A federal jury in St. Louis in September convicted 45-year-old Wayne Lozier of the New Orleans area on charges of kidnapping and conspiracy to commit kidnapping.
“This sentence should reinforce that those who work in the fugitive recovery industry must comply with state and local laws and regulations and treat those they take into custody with decency,” U.S. Attorney Sayler A. Fleming said in a statement. “They work in a dangerous industry, but that is not a license to go rogue.”
A message was left with Lozier's attorney.
The victim was a woman who was staying at a home in St. Peters, Missouri, in 2019. Lozier and his partner, Jody L. Sullivan, had been hired by a Louisiana bail bond company to find and apprehend the woman, who had an arrest warrant on two misdemeanor crimes.
The bounty hunters were not licensed in Missouri and did not notify St. Peters police before entering the home on May 9, 2019, prosecutors said. According to testimony, the men handcuffed the woman, who was wearing only pajamas, and took her away in an SUV.

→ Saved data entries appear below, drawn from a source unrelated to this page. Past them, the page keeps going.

First-principles data

olivine-type lithium magnesium phosphate, free holes | HSE06 + SOC | thermoelectric power (TEP) at 900 K with doping of 1e+18 per cubic centimetre: 806 μV/K | thermoelectric power (TEP) at 900 K with doping of 1e+19 per cubic centimetre: 607 μV/K | thermoelectric power (TEP) at 900 K with doping of 1e+20 per cubic centimetre: 410 μV/K | thermoelectric power (TEP) at 900 K with doping of 1e+21 per cubic centimetre: 219 μV/K
SrBiO3 in R3, electrons | r2SCAN + SOC | thermoelectric power (TEP) at 900 K with doping of 1e+18 per cubic centimetre: -796 μV/K | thermoelectric power (TEP) at 900 K with doping of 1e+19 per cubic centimetre: -598 μV/K | thermoelectric power (TEP) at 900 K with doping of 1e+20 per cubic centimetre: -399 μV/K | thermoelectric power (TEP) at 900 K with doping of 1e+21 per cubic centimetre: -196 μV/K
K2Na4Be2O5 in P42/mnm, #136, conduction-band electrons | r2SCAN + SOC | thermoelectric power (TEP) at 900 K with doping of 1e+18 per cubic centimetre: -535 μV/K | thermoelectric power (TEP) at 900 K with doping of 1e+19 per cubic centimetre: -338 μV/K | thermoelectric power (TEP) at 900 K with doping of 1e+20 per cubic centimetre: -157 μV/K
Sb2OSe2 in C2/m, #12, free holes | HSE06 + SOC | thermoelectric power (TEP) at 900 K with doping of 1e+18 per cubic centimetre: 719 μV/K | thermoelectric power (TEP) at 900 K with doping of 1e+19 per cubic centimetre: 585 μV/K | thermoelectric power (TEP) at 900 K with doping of 1e+20 per cubic centimetre: 388 μV/K | thermoelectric power (TEP) at 900 K with doping of 1e+21 per cubic centimetre: 192 μV/K
Ba2Cu2HfSe5 in C2/m, #12, free holes | HSE06 + SOC | thermoelectric power (TEP) at 900 K with doping of 1e+18 per cubic centimetre: 86 μV/K | thermoelectric power (TEP) at 900 K with doping of 1e+19 per cubic centimetre: 412 μV/K | thermoelectric power (TEP) at 900 K with doping of 1e+20 per cubic centimetre: 257 μV/K | thermoelectric power (TEP) at 900 K with doping of 1e+21 per cubic centimetre: 115 μV/K
CaAu2GeSe4 in I222, #23, conduction-band electrons | r2SCAN + SOC | thermoelectric power (TEP) at 900 K with doping of 1e+18 per cubic centimetre: -597 μV/K | thermoelectric power (TEP) at 900 K with doping of 1e+19 per cubic centimetre: -406 μV/K | thermoelectric power (TEP) at 900 K with doping of 1e+20 per cubic centimetre: -218 μV/K | thermoelectric power (TEP) at 900 K with doping of 1e+21 per cubic centimetre: -85 μV/K
calcium hexafluoroarsenate in P-4m2, #115, conduction-band electrons | HSE06 + SOC | thermoelectric power (TEP) at 900 K with doping of 1e+18 per cubic centimetre: -606 μV/K | thermoelectric power (TEP) at 900 K with doping of 1e+19 per cubic centimetre: -408 μV/K | thermoelectric power (TEP) at 900 K with doping of 1e+20 per cubic centimetre: -217 μV/K | thermoelectric power (TEP) at 900 K with doping of 1e+21 per cubic centimetre: -67 μV/K
K2LiVO4 in C2/m, #12, conduction-band electrons | r2SCAN + SOC (remark: The electrons are so heavy that they may hop rather than move in bands, which the calculation assumes) | thermoelectric power (TEP) at 900 K with doping of 1e+18 per cubic centimetre: -863 μV/K | thermoelectric power (TEP) at 900 K with doping of 1e+19 per cubic centimetre: -664 μV/K | thermoelectric power (TEP) at 900 K with doping of 1e+20 per cubic centimetre: -466 μV/K | thermoelectric power (TEP) at 900 K with doping of 1e+21 per cubic centimetre: -267 μV/K
Ba3NF3 in P21/m, holes | r2SCAN + SOC (remark: The undoped crystal's own electrons and holes change the coefficient by 10 μV/K or more up to 10¹⁸ per cm³ at 900 K, and the second set's often at heavier doping and lower temperature too. Those values hang on the gap, and on giving electrons and holes the same relaxation time. r2SCAN usually makes a gap too narrow. HSE06 gives these bands a gap of 2.27 eV) | thermoelectric power (TEP) at 900 K with doping of 1e+18 per cubic centimetre: 795 μV/K | thermoelectric power (TEP) at 900 K with doping of 1e+19 per cubic centimetre: 610 μV/K | thermoelectric power (TEP) at 900 K with doping of 1e+20 per cubic centimetre: 412 μV/K | thermoelectric power (TEP) at 900 K with doping of 1e+21 per cubic centimetre: 212 μV/K
Bi2TeS2 in R3m, electrons | r2SCAN + SOC (remark: The undoped crystal's own electrons and holes change the coefficient by 10 μV/K or more up to 10¹⁹ per cm³ at 600 K and up to 10¹⁹ at 900 K, and the second set's often at heavier doping and lower temperature too. Those values hang on the gap, and on giving electrons and holes the same relaxation time. r2SCAN usually makes a gap too narrow. HSE06 gives these bands a gap of 0.31 eV) | thermoelectric power (TEP) at 900 K with doping of 1e+18 per cubic centimetre: -58 μV/K | thermoelectric power (TEP) at 900 K with doping of 1e+19 per cubic centimetre: -110 μV/K | thermoelectric power (TEP) at 900 K with doping of 1e+20 per cubic centimetre: -140 μV/K
Sr3Ag2Sc2O5S2 in I4/mmm, #139, conduction-band electrons | r2SCAN + SOC | thermoelectric power (TEP) at 900 K with doping of 1e+18 per cubic centimetre: -560 μV/K | thermoelectric power (TEP) at 900 K with doping of 1e+19 per cubic centimetre: -362 μV/K | thermoelectric power (TEP) at 900 K with doping of 1e+20 per cubic centimetre: -174 μV/K
Y2SnSe4 in C2/m, #12, free holes | HSE06 + SOC | thermoelectric power (TEP) at 900 K with doping of 1e+18 per cubic centimetre: 566 μV/K | thermoelectric power (TEP) at 900 K with doping of 1e+19 per cubic centimetre: 374 μV/K | thermoelectric power (TEP) at 900 K with doping of 1e+20 per cubic centimetre: 190 μV/K | thermoelectric power (TEP) at 900 K with doping of 1e+21 per cubic centimetre: 70 μV/K
Ca3PN in Pm-3m, electrons | r2SCAN + SOC | thermoelectric power (TEP) at 900 K with doping of 1e+18 per cubic centimetre: -586 μV/K | thermoelectric power (TEP) at 900 K with doping of 1e+19 per cubic centimetre: -395 μV/K | thermoelectric power (TEP) at 900 K with doping of 1e+20 per cubic centimetre: -207 μV/K | thermoelectric power (TEP) at 900 K with doping of 1e+21 per cubic centimetre: -72 μV/K
wurtzite zinc telluride, conduction-band electrons | r2SCAN + SOC | thermoelectric power (TEP) at 900 K with doping of 1e+18 per cubic centimetre: -535 μV/K | thermoelectric power (TEP) at 900 K with doping of 1e+19 per cubic centimetre: -352 μV/K | thermoelectric power (TEP) at 900 K with doping of 1e+20 per cubic centimetre: -223 μV/K | thermoelectric power (TEP) at 900 K with doping of 1e+21 per cubic centimetre: -132 μV/K
LiSrTa2O6(OH) in Ama2, #40, conduction-band electrons | HSE06 + SOC | thermoelectric power (TEP) at 900 K with doping of 1e+18 per cubic centimetre: -576 μV/K | thermoelectric power (TEP) at 900 K with doping of 1e+19 per cubic centimetre: -378 μV/K | thermoelectric power (TEP) at 900 K with doping of 1e+20 per cubic centimetre: -183 μV/K
full-Heusler Ru2TiSn, conduction-band electrons | HSE06 + SOC | thermoelectric power (TEP) at 900 K with doping of 1e+18 per cubic centimetre: 232 μV/K | thermoelectric power (TEP) at 900 K with doping of 1e+19 per cubic centimetre: -91 μV/K | thermoelectric power (TEP) at 900 K with doping of 1e+20 per cubic centimetre: -426 μV/K | thermoelectric power (TEP) at 900 K with doping of 1e+21 per cubic centimetre: -244 μV/K
dicopper tin trisulfide in Cc, #9, conduction-band electrons | r2SCAN + SOC (remark: The undoped crystal's own electrons and holes change the coefficient by 10 μV/K or more up to 10¹⁸ per cm³ at 300 K, up to 10¹⁹ at 600 K and up to 10²⁰ at 900 K, and the second set's often at heavier doping and lower temperature too. Those values hang on the gap, and on giving electrons and holes the same relaxation time. r2SCAN usually makes a gap too narrow. HSE06 gives these bands a gap of 0.57 eV) | thermoelectric power (TEP) at 900 K with doping of 1e+18 per cubic centimetre: -24 μV/K | thermoelectric power (TEP) at 900 K with doping of 1e+19 per cubic centimetre: -39 μV/K | thermoelectric power (TEP) at 900 K with doping of 1e+20 per cubic centimetre: -120 μV/K
Ag2IF·H2O in P21, #4, conduction-band electrons | r2SCAN + SOC | thermoelectric power (TEP) at 900 K with doping of 1e+18 per cubic centimetre: -478 μV/K | thermoelectric power (TEP) at 900 K with doping of 1e+19 per cubic centimetre: -284 μV/K | thermoelectric power (TEP) at 900 K with doping of 1e+20 per cubic centimetre: -117 μV/K
Mg7SiN6 in Ibam, #72, conduction-band electrons | HSE06 + SOC | thermoelectric power (TEP) at 900 K with doping of 1e+18 per cubic centimetre: -476 μV/K | thermoelectric power (TEP) at 900 K with doping of 1e+19 per cubic centimetre: -282 μV/K | thermoelectric power (TEP) at 900 K with doping of 1e+20 per cubic centimetre: -115 μV/K
LaBi5O9 in Cm, #8, conduction-band electrons | HSE06 + SOC | thermoelectric power (TEP) at 900 K with doping of 1e+18 per cubic centimetre: -674 μV/K | thermoelectric power (TEP) at 900 K with doping of 1e+19 per cubic centimetre: -475 μV/K | thermoelectric power (TEP) at 900 K with doping of 1e+20 per cubic centimetre: -278 μV/K | thermoelectric power (TEP) at 900 K with doping of 1e+21 per cubic centimetre: -100 μV/K
CaIn2 in P63/mmc, #194, free holes | HSE06 + SOC | thermoelectric power (TEP) at 900 K with doping of 1e+18 per cubic centimetre: -33 μV/K | thermoelectric power (TEP) at 900 K with doping of 1e+19 per cubic centimetre: -33 μV/K | thermoelectric power (TEP) at 900 K with doping of 1e+20 per cubic centimetre: -30 μV/K | thermoelectric power (TEP) at 900 K with doping of 1e+21 per cubic centimetre: 18 μV/K
germanium monoselenide in R-3m, #166, conduction-band electrons | HSE06 + SOC | thermoelectric power (TEP) at 900 K with doping of 1e+18 per cubic centimetre: -97 μV/K | thermoelectric power (TEP) at 900 K with doping of 1e+19 per cubic centimetre: -142 μV/K | thermoelectric power (TEP) at 900 K with doping of 1e+20 per cubic centimetre: -226 μV/K | thermoelectric power (TEP) at 900 K with doping of 1e+21 per cubic centimetre: -103 μV/K
ScAs3S6 in P21/m, #11, free holes | r2SCAN + SOC (remark: The undoped crystal's own electrons and holes change the coefficient by 10 μV/K or more up to 10¹⁸ per cm³ at 600 K and up to 10¹⁹ at 900 K, and the second set's often at heavier doping and lower temperature too. Those values, of which some even have their sign reversed, hang on the gap, and on giving electrons and holes the same relaxation time. r2SCAN usually makes a gap too narrow. HSE06 gives these bands a gap of 1.25 eV) | thermoelectric power (TEP) at 900 K with doping of 1e+18 per cubic centimetre: -83 μV/K | thermoelectric power (TEP) at 900 K with doping of 1e+19 per cubic centimetre: 396 μV/K | thermoelectric power (TEP) at 900 K with doping of 1e+20 per cubic centimetre: 250 μV/K | thermoelectric power (TEP) at 900 K with doping of 1e+21 per cubic centimetre: 50 μV/K
AlAsS3 in C2/m, #12, conduction-band electrons | HSE06 + SOC | thermoelectric power (TEP) at 900 K with doping of 1e+18 per cubic centimetre: -678 μV/K | thermoelectric power (TEP) at 900 K with doping of 1e+19 per cubic centimetre: -479 μV/K | thermoelectric power (TEP) at 900 K with doping of 1e+20 per cubic centimetre: -283 μV/K | thermoelectric power (TEP) at 900 K with doping of 1e+21 per cubic centimetre: -103 μV/K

The homeowner contacted police. A St. Peters officer reached Lozier by phone and told him to return the woman, but he refused, prosecutors said. When the woman sought help from clerks at a gas station in rural Missouri, Lozier used a stun gun and pulled her hair before dragging her from the store, the U.S. Attorney's Office said.
Lozier eventually dropped the woman off at a detention facility in Mississippi, where she remained for about a week until she was released.
Sullivan, 56, pleaded guilty in September to conspiracy and kidnapping charges. She was sentenced in December to five years of probation.